HR has often relied on ‘gut instincts’ to make decisions – it’s time for a paradigm shift
If data is the currency of the future, then insights into human capital are the new gold standard of the HR practice. And HR professionals who develop their proficiency with data will soon reap the benefits of this change.
HR has traditionally been aligned with the ‘soft’ sciences of psychology and sociology. But thanks to the advent of Big Data in the social sciences, HR professionals now understand the value of being data-savvy.
“The HR profession, in fact, is one of the largest professions where one can learn to use data for decision making,” said Dr. Jaclyn Lee, CHRO at the Singapore University of Technology and Design (SUTD) and a renowned leader in the area of HR data analytics.
READ MORE: Four steps to maximise the value of HR analytics
“A lot of the other functions like finance, operations and marketing have traditionally been using data to make decisions. Well, HR professionals now have to learn to be a lot more data-savvy to be able…to make more objective decisions.”
Dr. Lee, one of the panellists at the upcoming HR Leaders Summit in Singapore, will share her insights on how organizations can capitalize on data. Her team at SUTD has incorporated analytics into its practice for a couple of years now.
“We have actually been using data in almost every function here in HR,” she said. These functions range from recruitment to benefits administration and leadership development. “Lately, I see a lot of interest in this area.”
How can HR learn data analytics?
“It’s a continuous process,” Dr. Lee shared, emphasizing the need for HR practitioners to make time to learn data science no matter how hectic their work days.
One of the first skills her team had to master was how to cleanse data.
“Sometimes you might not be able to interpret [your data set] correctly,” she said. “When you are doing data analytics, data management and data cleansing become very, very important.
“My team started the data cleansing process a couple of years back, overhauling the data and knowing how to pull data from various sources.”
READ MORE: Data analysts like gold dust to HR
“When it comes to the mathematical drilling – that is not the difficult part – you can get analysts, people with a statistical background or machine learning skills,” she said. “You know, people who know how to develop mathematical formulas to run the data set.”
Learning data science from the point of view of HR, however, entails a paradigm shift.
“The HR profession has always relied on gut instincts using very descriptive data,” she said. “The idea is to change your mindset from one that’s reactive to one that’s proactive.”

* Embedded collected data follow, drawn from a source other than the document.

According to r²SCAN, beta-AuCd (remark: not checked against measurements; the lattice has imaginary phonons at 295 K in one or more functionals) has a ρ₀ × λ, isotropic constant electron mean free path of 9.30 ×10⁻¹⁶ Ω m². According to r²SCAN + SOC, CaPb (#123) (r2SCAN structure) (remark: the lattice has imaginary phonons at 295 K in one or more functionals) has a ρ₀λ product along a (constant mean free path approximation) of 13.3 ×10⁻¹⁶ Ω m², a product of bulk resistivity and electron mean free path for current along c, with constant mean free path of 44.1 ×10⁻¹⁶ Ω m² and a ratio λ/⟨σ⟩ of mean free path to direction-averaged conductivity (constant λ) of 17.3 ×10⁻¹⁶ Ω m². According to LAK, antiperovskite La3AlN (Pm-3m) (r2SCAN structure) (remark: without dispersion, so weakly bound layers or chains may lie too far apart) has a ρ₀ × λ, isotropic constant electron mean free path of 25.2 ×10⁻¹⁶ Ω m². At the PBEsol level, LuRhGe (#62) (r2SCAN structure, axes b < a < c) shows a ρ₀λ product along a (constant mean free path approximation) of 30.5 ×10⁻¹⁶ Ω m², a resistivity–mean free path product for transport along b, constant-λ approximation of 17.5 ×10⁻¹⁶ Ω m², a product of bulk resistivity and electron mean free path for current along c, with constant mean free path of 26.8 ×10⁻¹⁶ Ω m² and a ratio λ/⟨σ⟩ of mean free path to direction-averaged conductivity (constant λ) of 23.6 ×10⁻¹⁶ Ω m². At the HSE06 level, YCuSb<sub>2</sub> (#129) (r2SCAN structure) shows a ρ₀λ product along a (constant mean free path approximation) of 14.4 ×10⁻¹⁶ Ω m², a product of bulk resistivity and electron mean free path for current along c, with constant mean free path of 56.9 ×10⁻¹⁶ Ω m² and a ratio λ/⟨σ⟩ of mean free path to direction-averaged conductivity (constant λ) of 19.2 ×10⁻¹⁶ Ω m². At the HSE06 level, YRh5 (P6/mmm) (remark: not checked against measurements; the lattice has imaginary phonons at 295 K in one or more functionals) shows a ρ₀λ product along a (constant mean free path approximation) of 9.14 ×10⁻¹⁶ Ω m², a product of bulk resistivity and electron mean free path for current along c, with constant mean free path of 5.10 ×10⁻¹⁶ Ω m² and a direction-averaged ρ₀λ product (constant mean free path approximation) of 7.23 ×10⁻¹⁶ Ω m². At the r²SCAN level, alpha-titanium (r2SCAN structure) (remark: the lattice has imaginary phonons at 295 K in one or more functionals) shows a ρ₀λ product along a (constant mean free path approximation) of 12.9 ×10⁻¹⁶ Ω m², a product of bulk resistivity and electron mean free path for current along c, with constant mean free path of 10.4 ×10⁻¹⁶ Ω m² and a ratio λ/⟨σ⟩ of mean free path to direction-averaged conductivity (constant λ) of 11.9 ×10⁻¹⁶ Ω m². According to HSE06, Heusler Au<sub>2</sub>ScAl (remark: not checked against measurements; the lattice has imaginary phonons at 295 K in one or more functionals) has a ρ₀ × λ, isotropic constant electron mean free path of 10.7 ×10⁻¹⁶ Ω m². According to r²SCAN, L12 lanthanum tristannide (#221) (remark: not checked against measurements; the lattice has imaginary phonons at 295 K in one or more functionals) has a ρ₀ × λ, isotropic constant electron mean free path of 9.55 ×10⁻¹⁶ Ω m². At the PBEsol level, LuCd<sub>3</sub> (#63) (r2SCAN structure, axes c < a < b) shows a ρ₀λ product along a (constant mean free path approximation) of 21.8 ×10⁻¹⁶ Ω m², a resistivity–mean free path product for transport along b, constant-λ approximation of 16.8 ×10⁻¹⁶ Ω m², a product of bulk resistivity and electron mean free path for current along c, with constant mean free path of 11.3 ×10⁻¹⁶ Ω m² and a ratio λ/⟨σ⟩ of mean free path to direction-averaged conductivity (constant λ) of 15.5 ×10⁻¹⁶ Ω m². According to HSE06, Sc<sub>3</sub>Cu<sub>4</sub>Si<sub>4</sub> (#71) (r2SCAN structure, axes a < b < c) has a ρ₀λ product along a (constant mean free path approximation) of 21.5 ×10⁻¹⁶ Ω m², a resistivity–mean free path product for transport along b, constant-λ approximation of 25.7 ×10⁻¹⁶ Ω m², a product of bulk resistivity and electron mean free path for current along c, with constant mean free path of 51.9 ×10⁻¹⁶ Ω m² and a ratio λ/⟨σ⟩ of mean free path to direction-averaged conductivity (constant λ) of 28.6 ×10⁻¹⁶ Ω m². At the PBEsol level, La<sub>5</sub>Ni<sub>6</sub>In<sub>11</sub> (#65) (r2SCAN structure, axes c < a < b) shows a ρ₀λ product along a (constant mean free path approximation) of 66.3 ×10⁻¹⁶ Ω m², a resistivity–mean free path product for transport along b, constant-λ approximation of 66.5 ×10⁻¹⁶ Ω m², a product of bulk resistivity and electron mean free path for current along c, with constant mean free path of 21.3 ×10⁻¹⁶ Ω m² and a ratio λ/⟨σ⟩ of mean free path to direction-averaged conductivity (constant λ) of 39.0 ×10⁻¹⁶ Ω m². At the LAK level, A15 V<sub>3</sub>Sb (r2SCAN structure) shows a ρ₀ × λ, isotropic constant electron mean free path of 34.2 ×10⁻¹⁶ Ω m². According to LAK, CaCu<sub>5</sub> (#191) (remark: not checked against measurements) has a ρ₀λ product along a (constant mean free path approximation) of 12.1 ×10⁻¹⁶ Ω m², a product of bulk resistivity and electron mean free path for current along c, with constant mean free path of 6.73 ×10⁻¹⁶ Ω m² and a direction-averaged ρ₀λ product (constant mean free path approximation) of 9.58 ×10⁻¹⁶ Ω m². According to r²SCAN + SOC, Zr2NiP2 (P63/mmc) (r2SCAN structure) has a ρ₀λ product along a (constant mean free path approximation) of 42.9 ×10⁻¹⁶ Ω m², a product of bulk resistivity and electron mean free path for current along c, with constant mean free path of 50.0 ×10⁻¹⁶ Ω m² and a ratio λ/⟨σ⟩ of mean free path to direction-averaged conductivity (constant λ) of 45.0 ×10⁻¹⁶ Ω m². According to HSE06, beta-yttrium trialuminide (r2SCAN structure) has a ρ₀λ product along a (constant mean free path approximation) of 20.2 ×10⁻¹⁶ Ω m², a product of bulk resistivity and electron mean free path for current along c, with constant mean free path of 18.0 ×10⁻¹⁶ Ω m² and a ratio λ/⟨σ⟩ of mean free path to direction-averaged conductivity (constant λ) of 19.4 ×10⁻¹⁶ Ω m². According to r²SCAN, NiSbS (P213) (r2SCAN structure) has a ρ₀ × λ, isotropic constant electron mean free path of 28.7 ×10⁻¹⁶ Ω m². At the LAK level, NaTl-type LiZn (#227) (remark: not checked against measurements) shows a ρ₀ × λ, isotropic constant electron mean free path of 8.42 ×10⁻¹⁶ Ω m². According to HSE06, Heusler Rh<sub>2</sub>CuSn (remark: not checked against measurements) has a ρ₀ × λ, isotropic constant electron mean free path of 13.1 ×10⁻¹⁶ Ω m². At the LAK level, Rb<sub>3</sub>Cu<sub>8</sub>S<sub>6</sub> (#12) (r2SCAN structure, axes b < c < a) shows a ratio λ/⟨σ⟩ of mean free path to direction-averaged conductivity (constant λ) of 51.6 ×10⁻¹⁶ Ω m². According to r²SCAN + SOC, Y4C5 (Pbam) (r2SCAN structure, axes c < a < b) has a ρ₀λ product along a (constant mean free path approximation) of 26.4 ×10⁻¹⁶ Ω m², a resistivity–mean free path product for transport along b, constant-λ approximation of 23.9 ×10⁻¹⁶ Ω m², a product of bulk resistivity and electron mean free path for current along c, with constant mean free path of 16.3 ×10⁻¹⁶ Ω m² and a ratio λ/⟨σ⟩ of mean free path to direction-averaged conductivity (constant λ) of 21.3 ×10⁻¹⁶ Ω m². According to LAK, Ti<sub>3</sub>AlC (#221) (r2SCAN structure) (remark: the lattice has imaginary phonons at 295 K in one or more functionals) has a ρ₀ × λ, isotropic constant electron mean free path of 16.5 ×10⁻¹⁶ Ω m². At the LAK level, Na2CdSn (P63/mmc) (r2SCAN structure) (remark: its Fermi surface is small, so slight doping could change this greatly) shows a ρ₀λ product along a (constant mean free path approximation) of 265 ×10⁻¹⁶ Ω m², a product of bulk resistivity and electron mean free path for current along c, with constant mean free path of 1090 ×10⁻¹⁶ Ω m² and a ratio λ/⟨σ⟩ of mean free path to direction-averaged conductivity (constant λ) of 355 ×10⁻¹⁶ Ω m². At the LAK level, La<sub>2</sub>Ni<sub>5</sub>C<sub>3</sub> (#127) (r2SCAN structure) shows a ρ₀λ product along a (constant mean free path approximation) of 91.9 ×10⁻¹⁶ Ω m², a product of bulk resistivity and electron mean free path for current along c, with constant mean free path of 75.8 ×10⁻¹⁶ Ω m² and a ratio λ/⟨σ⟩ of mean free path to direction-averaged conductivity (constant λ) of 85.8 ×10⁻¹⁶ Ω m².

- LiSbPoO$_{6}$ (P312): r²SCAN (remark: without LO-TO splitting) highest zone-center phonon 634 cm-1
- RbTaB$_{2}$O$_{6}$ (Cm): r²SCAN static dielectric constant 16
- LiPaN$_{2}$ (R$\bar{3}$m): optB86b-vdW formation energy -1.5 eV/atom
- Li5Au5Zn6Al4 (I4): r²SCAN density 8.63 g/cm³, energy above competing phases 2 meV/atom, cohesive energy 2.83 eV/atom, states at Fermi level 0.20 per eV per atom
- CoP$_{2}$ (P2$_{1}$/c): GGA-PBEsol static dielectric constant 34
- CdSbBr$_{2}$ (P$\bar{3}$m1): r²SCAN+D4 density-of-states mass of the electrons 0.23 mₑ, electrons' least distance to the next band, among the states near their edge 0.63 eV, electron mass in the lightest direction 0.25 mₑ, electron mass in the heaviest direction 0.25 mₑ, electrons' distance to the next band at their edge 0.84 eV, density-of-states mass of the holes 1.12 mₑ
- DyPtGa (Pnma): a learned potential, Reuss's bound at 300 K, on a structure that the potential relaxed and DFT didn't Reuss bulk modulus at 300 K by a learned potential 119.7 GPa
- PtGaGe (F$\bar{4}$3m): PBEsol with the coupling to phonons Sommerfeld coefficient γ 3.58 mJ/(mol K²)
- Cd(SCN)$_{2}$ (P2$_{1}$/c): r²SCAN (remark: without LO-TO splitting) highest zone-center phonon 2115 cm-1
- CsRbPtC$_{2}$ (P3m1): HSE calculated least direct gap 1.93 eV
- LiPdH (I4$_{1}$22): r²SCAN magnetic moment 0.0 μB/atom
- TcAlGe (C2/m): r²SCAN electron mass in the lightest direction 0.41 mₑ, electron mass in the heaviest direction 0.83 mₑ, density-of-states mass of the electrons 0.82 mₑ, electrons' distance to the next band at their edge 1.03 eV, electrons' least distance to the next band, among the states near their edge 0.71 eV, hole mass in the lightest direction 0.38 mₑ
- Li$_{2}$PdGe$_{2}$ (I4$_{1}$/amd): r²SCAN volume 16 Å³/atom
- LiZnP (F-43m): r²SCAN density 3.69 g/cm³, energy above competing phases -132 meV/atom, cohesive energy 2.80 eV/atom
- CuAlS$_{2}$ (I$\bar{4}$2d), temperature: 300: Boltzmann equation in PET-MAD, on a structure that the potential relaxed and DFT didn't mean lattice thermal conductivity at 300 K by the Boltzmann equation in a learned potential 5.14 W/(m K), lattice thermal conductivity in its best direction at 300 K by the Boltzmann equation in a learned potential 5.17 W/(m K), lattice thermal conductivity in its worst direction at 300 K by the Boltzmann equation in a learned potential 5.13 W/(m K), ratio of the best direction's lattice thermal conductivity to the worst's at 300 K by the Boltzmann equation in a learned potential 1.01, mean lattice thermal conductivity with one isotope of each element at 300 K by the Boltzmann equation in a learned potential 5.16 W/(m K), mean width of the phonons, as a share of their frequency, at 300 K by the Boltzmann equation in a learned potential 2.9 %
- LiNiH3 (Pm-3m): phonons alone in PBEsol, at 300 K mean free path of electrons at 300 K 24.9 nm
- Ca$_{2}$CuZn$_{2}$P$_{3}$ (P6$_{3}$/mmc): r²SCAN volume 19 Å³/atom [measured: volume = 19.04 Å³/atom (diffraction)]
- Ga$_{4}$SbAs$_{2}$P (I$\bar{4}$2m): HSE calculated least direct gap 1.26 eV, density 5.11 g/cm³, energy above competing phases 24 meV/atom
- TlHS (P21): HSE06+D3 calculated least direct gap 2.43 eV, density 6.14 g/cm³, energy above competing phases 24 meV/atom
- La$_{2}$MgTiO$_{6}$ (P2$_{1}$/c): HSE calculated least direct gap 3.33 eV
- ScOF (I4/mmm): HSE formation energy -3.9 eV/atom
- CaPbBr$_{4}$ (Fdd2): optB86b-vdW magnetic moment 0.0 μB/atom
- YNiH$_{3}$ (Cmcm): r²SCAN volume 9 Å³/atom
- Zr$_{2}$AsTe (P6$_{3}$/mmc): r²SCAN magnetic moment 0.0 μB/atom
- Yb2OF2 (P-3m1): r²SCAN density 9.50 g/cm³, cohesive energy 5.32 eV/atom, states at Fermi level 0.209 per eV per atom
- BaZnPF (P4/nmm): HSE magnetic moment 0.0 μB/atom
- PaNpCo$_{2}$ (P222$_{1}$): r²SCAN volume 16 Å³/atom
- K3BiF6 (Fm-3m): HSE06, of the electrons alone, at long wavelengths birefringence 0.000, refractive index 1.410
- Sr2O(CO3) (Amm2): LDA, for one domain at 0 K size of the longitudinal piezoelectric coefficient d along c 4.8 pC/N
- ZrRuRhCu (F$\bar{4}$3m), wavelength: 633, thickness: 10: r²SCAN, from the optical spectrum plasma energy of the free electrons 4.41 eV
- Zr3NbC2N2 (R-3m): r²SCAN calculated band gap 0.0 eV
- ZrNbNi6 (P-6m2): r²SCAN magnetic moment 0.0 μB/atom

{"compound": "amorphous In-Ga-Zn oxide (In:Ga:Zn = 3:1:1)", "system": "In atom (bonded to 6 O at 2.07 to 2.28 Å), defect-free, quenched sample 2", "method": "r²SCAN", "remark": "such values missed their lab check, which had only other elements; a learned potential made the glass", "QCC C_Q for In-115 [MHz]": -209, "ηQ": 0.38}
{"compound": "amorphous InGaZnO_x (In/Ga/Zn molar ratio 3/1/2)", "system": "In atom (bonded to 4 O; 2.67 Å from the defect) at interstitial H (charge -1; as a hydroxyl; nearest metals Zn at 2.4 Å, Zn at 2.4 Å, Zn at 2.6 Å, In at 2.6 Å and In at 2.7 Å)", "method": "HSE06 on r2SCAN geometries", "remark": "such values missed their lab check, which had only other elements; a learned potential made the glass; it may ionize in a larger cell; metals trap two of the electrons, and in HSE06 such forms are almost never as stable as charge +1", "QCC C_Q for In-115 [MHz]": -304}
{"compound": "amorphous InGaZnO_x (In/Ga/Zn molar ratio 10/1/1)", "system": "In atom (bonded to 6 O; 3.91 Å from the defect) at an O vacancy (charge +2; the missing O was bonded to 2 In and 1 Ga; nearest metals In at 2.0 Å, In at 2.2 Å, Ga at 2.3 Å, In at 3.6 Å and Zn at 3.8 Å)", "method": "HSE06 on r2SCAN geometries", "remark": "such values missed their lab check, which had only other elements; a learned potential made the glass; includes a lasting rearrangement of the glass", "QCC C_Q for In-115 [MHz]": -351}
{"compound": "a-In-Zn-O (cation ratio In:Zn = 1:1)", "system": "In atom (bonded to 5 O; 2.87 Å from the defect) at interstitial H (charge -1; as H on metal; nearest metals In at 2.0 Å, In at 2.0 Å, Zn at 2.8 Å, In at 2.9 Å and In at 3.8 Å)", "method": "HSE06 on r2SCAN geometries", "remark": "such values missed their lab check, which had only other elements; a learned potential made the glass; usually not the lowest form at this charge", "QCC C_Q for In-115 [MHz]": -150}
{"compound": "amorphous InGaZnO4 quenched at 270 K/ps", "system": "In atom (bonded to 6 O at 2.13 to 2.42 Å), undefected host, quenched structure no. 4", "method": "LAK on r2SCAN geometries", "remark": "such values missed their lab check, which had only other elements; a learned potential made the glass", "QCC C_Q for In-115 [MHz]": -172}
{"compound": "amorphous In-Ga-Zn oxide (In:Ga:Zn = 2:1:2)", "system": "In atom (bonded to 6 O at 2.09 to 2.61 Å), defect-free, quenched sample 3", "method": "HSE06 on r2SCAN geometries", "remark": "such values missed their lab check, which had only other elements; a learned potential made the glass", "QCC C_Q for In-115 [MHz]": -258}
{"compound": "amorphous In-Ga oxide (In:Ga = 1:1)", "system": "In atom (bonded to 5 O; 3.07 Å from the defect) at interstitial H (charge -1; as a hydroxyl; nearest metals Ga at 2.3 Å, In at 2.5 Å, In at 2.8 Å, In at 3.1 Å and In at 3.4 Å)", "method": "HSE06 on r2SCAN geometries", "remark": "such values missed their lab check, which had only other elements; a learned potential made the glass; metals trap two of the electrons, and in HSE06 such forms are almost never as stable as charge +1; includes a lasting rearrangement of the glass", "QCC C_Q for In-115 [MHz]": -346}
{"compound": "amorphous InGaZnO_x (In/Ga/Zn molar ratio 2/2/1)", "system": "In atom (bonded to 5 O; 3.12 Å from the defect) at interstitial H (charge -1; as H on metal; nearest metals In at 1.7 Å, In at 3.1 Å, In at 3.2 Å, Ga at 3.4 Å and Ga at 3.5 Å)", "method": "HSE06 on r2SCAN geometries", "remark": "such values missed their lab check, which had only other elements; a learned potential made the glass; usually not the lowest form at this charge; includes a lasting rearrangement of the glass", "QCC C_Q for In-115 [MHz]": -262}
{"compound": "amorphous InGaZnO_x (In/Ga/Zn molar ratio 1/1/2)", "system": "In atom (bonded to 6 O; 2.82 Å from the defect) at interstitial H (charge +1; as a hydroxyl; nearest metals Zn at 2.5 Å, Zn at 2.6 Å, In at 2.7 Å, In at 2.8 Å and Ga at 2.9 Å)", "method": "HSE06 on r2SCAN geometries", "remark": "such values missed their lab check, which had only other elements; a learned potential made the glass; includes a lasting rearrangement of the glass", "QCC C_Q for In-115 [MHz]": 197}
{"compound": "amorphous InGaZnO_x (In/Ga/Zn molar ratio 4/2/3)", "system": "In atom (bonded to 5 O; to 6 O without the defect; 2.54 Å from the defect) at an O vacancy (charge 0; the missing O was bonded to 3 In and 1 Zn; nearest metals In at 1.8 Å, Zn at 1.8 Å, In at 2.5 Å, In at 3.1 Å and Zn at 3.6 Å)", "method": "r²SCAN", "remark": "such values missed their lab check, which had only other elements; a learned potential made the glass", "QCC C_Q for In-115 [MHz]": -159, "ηQ": 0.64}
{"compound": "amorphous InGaZnO_x (In/Ga/Zn molar ratio 5/1/6)", "system": "In atom (bonded to 5 O; to 6 O without the defect; 2.22 Å from the defect) at an O vacancy (charge 0; the missing O was bonded to 3 In; nearest metals In at 1.3 Å, In at 2.2 Å, In at 3.0 Å, Zn at 3.3 Å and In at 3.3 Å)", "method": "r²SCAN", "remark": "such values missed their lab check, which had only other elements; a learned potential made the glass; includes a lasting rearrangement of the glass", "QCC C_Q for In-115 [MHz]": -210, "ηQ": 0.84}
{"compound": "amorphous In-Zn oxide (In:Zn = 1:2)", "system": "In atom (bonded to 5 O; to 6 O without the defect; 2.38 Å from the defect) at an O vacancy (charge +2; the missing O was bonded to 1 In and 3 Zn; nearest metals Zn at 2.0 Å, Zn at 2.2 Å, In at 2.4 Å, Zn at 2.7 Å and Zn at 3.3 Å)", "method": "HSE06 on r2SCAN geometries", "remark": "such values missed their lab check, which had only other elements; a learned potential made the glass; includes a lasting rearrangement of the glass", "QCC C_Q for In-115 [MHz]": 307}
{"compound": "amorphous InGaZnO_x (In/Ga/Zn molar ratio 4/1/1)", "system": "In atom (neighbours O at 2.13, 2.17, 2.21, 2.22, 2.23 and 2.25 Å; nearest metal Zn at 3.07 Å; 2.38 Å from the defect) at interstitial H (charge +1; as a hydroxyl; nearest metals In at 2.4 Å, In at 2.6 Å, In at 2.7 Å, Zn at 2.7 Å and In at 3.1 Å)", "method": "HSE06 on r2SCAN geometries", "remark": "such values missed their lab check, which had only other elements; a learned potential made the glass", "QCC C_Q for In-115 [MHz]": 204, "ηQ": 0.65}
{"compound": "amorphous InGaZnO_x (In/Ga/Zn molar ratio 2/1/1)", "system": "In atom (bonded to 6 O; 2.89 Å from the defect) at interstitial H (charge -1; as a hydroxyl; nearest metals In at 2.8 Å, In at 2.8 Å, In at 2.9 Å, In at 3.0 Å and In at 3.1 Å)", "method": "LAK on r2SCAN geometries", "remark": "such values missed their lab check, which had only other elements; a learned potential made the glass; it may ionize in a larger cell; metals trap two of the electrons, and in HSE06 such forms are almost never as stable as charge +1; includes a lasting rearrangement of the glass", "QCC C_Q for In-115 [MHz]": 89}
{"compound": "amorphous InGaZnO_x (In/Ga/Zn molar ratio 5/1/3)", "system": "In atom (bonded to 6 O; 3.67 Å from the defect) at interstitial H (charge -1; as H on metal; nearest metals Zn at 1.7 Å, In at 1.9 Å, In at 2.9 Å, Zn at 3.1 Å and In at 3.5 Å)", "method": "r²SCAN", "remark": "such values missed their lab check, which had only other elements; a learned potential made the glass; usually not the lowest form at this charge; includes a lasting rearrangement of the glass", "QCC C_Q for In-115 [MHz]": -117, "ηQ": 0.40}
{"compound": "a-In-Ga-O (cation ratio In:Ga = 3:1)", "system": "In atom (bonded to 6 O; 3.54 Å from the defect) at interstitial H (charge -1; as a hydroxyl; nearest metals In at 2.6 Å, In at 2.6 Å, In at 2.6 Å, In at 2.8 Å and In at 3.1 Å)", "method": "HSE06 on r2SCAN geometries", "remark": "such values missed their lab check, which had only other elements; a learned potential made the glass; it may ionize in a larger cell; metals trap two of the electrons, and in HSE06 such forms are almost never as stable as charge +1; includes a lasting rearrangement of the glass; the sign means little, as η is near 1", "QCC C_Q for In-115 [MHz]": -215}
{"compound": "amorphous In-Zn oxide (In:Zn = 1:3)", "system": "In atom (bonded to 5 O; to 6 O without the defect; 2.91 Å from the defect) at interstitial H (charge +1; as a hydroxyl; nearest metals Zn at 2.3 Å, In at 2.5 Å, Zn at 2.7 Å, Zn at 2.7 Å and Zn at 2.8 Å)", "method": "LAK on r2SCAN geometries", "remark": "such values missed their lab check, which had only other elements; a learned potential made the glass; includes a lasting rearrangement of the glass", "QCC C_Q for In-115 [MHz]": 281}
{"compound": "am-In2O3", "system": "In atom (bonded to 6 O; 3.73 Å from the defect) at interstitial H (charge -1; as H on metal; nearest metals In at 1.8 Å, In at 2.0 Å, In at 2.5 Å, In at 3.3 Å and In at 3.7 Å)", "method": "HSE06 on r2SCAN geometries", "remark": "such values missed their lab check, which had only other elements; a learned potential made the glass; usually not the lowest form at this charge", "QCC C_Q for In-115 [MHz]": 301}
{"compound": "a-In-Ga-O (cation ratio In:Ga = 2:1)", "system": "In atom (bonded to 6 O at 2.11 to 2.32 Å), undefected host, quenched structure no. 2", "method": "HSE06 on r2SCAN geometries", "remark": "such values missed their lab check, which had only other elements; a learned potential made the glass", "QCC C_Q for In-115 [MHz]": -181}
{"compound": "a-In-Zn-O (cation ratio In:Zn = 2:1)", "system": "In atom (bonded to 5 O; 3.51 Å from the defect) at an O vacancy (charge +2; the missing O was bonded to 3 In; nearest metals In at 2.1 Å, In at 2.6 Å, In at 3.4 Å, In at 3.5 Å and In at 3.5 Å)", "method": "HSE06 on r2SCAN geometries", "remark": "such values missed their lab check, which had only other elements; a learned potential made the glass", "QCC C_Q for In-115 [MHz]": 194}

DFT results

Compound	Space group	System	Theory	Workfunction [eV]
cubic V$_3$Ni(110) slab	Pm$\bar{3}$n	-	r2SCAN	4.10
orthorhombic Hf$_2$Sn(012) slab	Pnma	-	r2SCAN	4.06
monoclinic Fe$_3$Pd$_8$(31$\bar{2}$) slab	C2/m	-	r2SCAN	4.82
tetragonal Ta$_4$MnSi$_3$(102) slab	I4/mcm	-	r2SCAN	4.24
Zr3B4C	R-3m	(01-18) surface	r2SCAN	3.92
orthorhombic ZrCuSi(112) slab	Pnma	-	r2SCAN	4.19
cubic Ni$_2$HfGa(111) slab	Fm$\bar{3}$m	no spin	r2SCAN	4.87
tetragonal TaNb$_4$S$_4$(120) slab	I4/m	-	PBEsol	3.75
orthorhombic La$_2$BeB$_7$(011) slab	Pnma	-	r²SCAN+rVV10	3.14
tetragonal Ba$_2$ScGaSnO$_3$(100) slab	P4/nmm	-	r2SCAN	2.57
cubic Ni$_4$N(111) slab	-	-	r2SCAN	5.20
cubic Zr$_3$Al(110) slab	Pm$\bar{3}$n	-	r2SCAN	3.67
Calculated properties

LaRhNiSnSb (P4/nmm, #129), neutral antisite Rh on the Sn sublattice, 30-atom cell by r2SCAN+SOC -> D(E) averaged from about 0.4 eV below to about 0.4 eV above EF 0.681 states/eV per atom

Being proactive in identifying data patterns and knowing what they might mean pushed her to send her team for some technical training so that they know how to use data to do predictive analysis.
How can HR analytics support the business?
Data management – in HR and beyond – requires team effort, explained Dr Lee. HR cannot do it alone – IT is needed to help “pull the data” and analysts are required for data crunching.
“Even if you cannot be an expert data scientist, you should know enough to tell the data scientist what’s right,” she said. “Understanding Big Data is important. In fact, skills such as algorithm [development], design and data analysis will become core skills for the HR profession.”
HR analytics isn’t contained in its own universe, however. Much of the analyzing done in the field of HR is concerned with real-world business problems, she said.
For example, if HR faced any hiring challenges, HR can use data to answer questions like: ‘How can I solve this recruitment problem? How can I know that, in the next five years, I'm able to find the manpower to support the business?’
What you can do, said Dr. Lee, is to work with the business to understand:
- Skills sets you need to hire for
- The talent you’ll need in the next five years
“Then you need to understand the pattern,” she said. “As an HR practitioner you start to look at the data set to [understand] the capabilities of the people.”
Additionally, HR should also monitor retention rates – and analysing data sets can help HR determine if there’s a “potential for people leaving”.
“The idea is data analytics [should not be done] for the sake of analytics,” she said. “You have to be able to use data to support the business.
“A lot of things are actually related to human capital, so you’ve got to be able to solve all kinds of problems using data analytics.”